2. Executing - shutdown --include-locators=true
Shutdown is triggered
************************* Execution Summary ***********************
Script file: /Users/user/git/geode-examples/clientSecurity/scripts/stop.gfsh
Command-1 : connect --locator=127.0.0.1[10334] --user=superUser --password=123 --use-ssl=true --key-store=./keystore.jks --key-store-password=password --trust-store=./truststore.jks --trust-store-password=password
Status : PASSED
Command-2 : shutdown --include-locators=true
Status : PASSED
BUILD SUCCESSFUL in 3s
2 actionable tasks: 1 executed, 1 up-to-date
user#localhost~/git/geode-examples/clientSecurity ((rel/v1.10.0)):
I've tried on MacOS and I've noticed you're using Windows instead, maybe the problem is caused by the path separator used within the start.gfsh script?.
Can you change the scripts under geode-examples\clientSecurity\scripts to use full paths and give it a try?.

▶ **ACTIVITY**
Which option names, each starting with "--", appear on the "Command-1" line of the clientSecurity script output? List them all in order, without their values.

▶ **DATASET CONTENT**
[DFT-r2SCAN] Ta4Fe3Co3Si2 in P-6m2: net magnetic moment μ = 0.46 Bohr magnetons per atom
[DFT-r2SCAN] orthorhombic Nb2LiO5 in Cmcm: net magnetic moment μ = 0.00 Bohr magnetons per atom
[r2SCAN+U] monoclinic Fe3MnF10 in C2/m: net magnetic moment μ = 0.00 Bohr magnetons per atom
[r2SCAN+rVV10] tetragonal MoCo2BiO4NF2 in I4mm: net magnetic moment μ = 0.00 Bohr magnetons per atom
[r2SCAN+rVV10] trigonal RhSiSe3Cl in P3m1: net magnetic moment μ = 0.00 Bohr magnetons per atom
[r2SCAN+rVV10] K4FeTe3 in P213: net magnetic moment μ = 0.00 Bohr magnetons per atom
[r2SCAN+rVV10] monoclinic PdCuTe3 in P2_1/m: net magnetic moment μ = 0.00 Bohr magnetons per atom
[r2SCAN+U+rVV10] FeSeF7 in R-3m: net magnetic moment μ = 0.00 Bohr magnetons per atom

First-principles data

Al5P4As (space group I-4m2) was studied in SevenNet-0 (machine-learned potential) (remark: without LO-TO splitting), where its highest optical phonon frequency at Γ equals 422 cm⁻¹. Experimentally, Sb2Te3 (R-3m) has a highest zone-centre phonon of 165 cm⁻¹ (rhombohedral, Raman spectroscopy). Sb2Te3 (space group R-3m) was studied in LDA (remark: without LO-TO splitting), where its highest optical phonon frequency at Γ equals 168 cm⁻¹. As measured, unstrained NiS (R3m) has a highest zone-centre phonon of 370 cm⁻¹ (Raman). Within GGA-PBE, alpha-NiS (space group P63/mmc) (+3.6% shear strain between [11-20] and [1-100]) (remark: without LO-TO splitting) is found to have a highest optical phonon frequency at Γ of 274 cm⁻¹. Within GGA-PBE, PtRbCsI6 (space group F-43m) (remark: without LO-TO splitting) is found to have a highest optical phonon frequency at Γ of 176 cm⁻¹. ordered Sn0.5Ge0.5S (space group Cm) was studied in LDA (remark: without LO-TO splitting), where its highest optical phonon frequency at Γ equals 239 cm⁻¹. LiSbTe2 (space group R-3m) was studied in PBE+D3 (remark: without LO-TO splitting), where its highest optical phonon frequency at Γ equals 218 cm⁻¹. Experiment gives SiO2 (rutile (stishovite), P42/mnm) a highest zone-centre phonon of 967 cm⁻¹ (Raman scattering). SiO2 (space group I-42d) was studied in GGA-PBE (remark: without LO-TO splitting), where its highest optical phonon frequency at Γ equals 1087 cm⁻¹. Within SevenNet-0 (machine-learned potential), HfZnO3 (space group R3c) (remark: without LO-TO splitting) is found to have a highest optical phonon frequency at Γ of 729 cm⁻¹.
Calculated properties

Calculations on SrLa2MnO6 (P21/c, No. 14) with r²SCAN+U yield a volume of 14 Å³/atom.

▶ **RESULT**
--locator
--user
--password
--use-ssl
--key-store
--key-store-password
--trust-store
--trust-store-password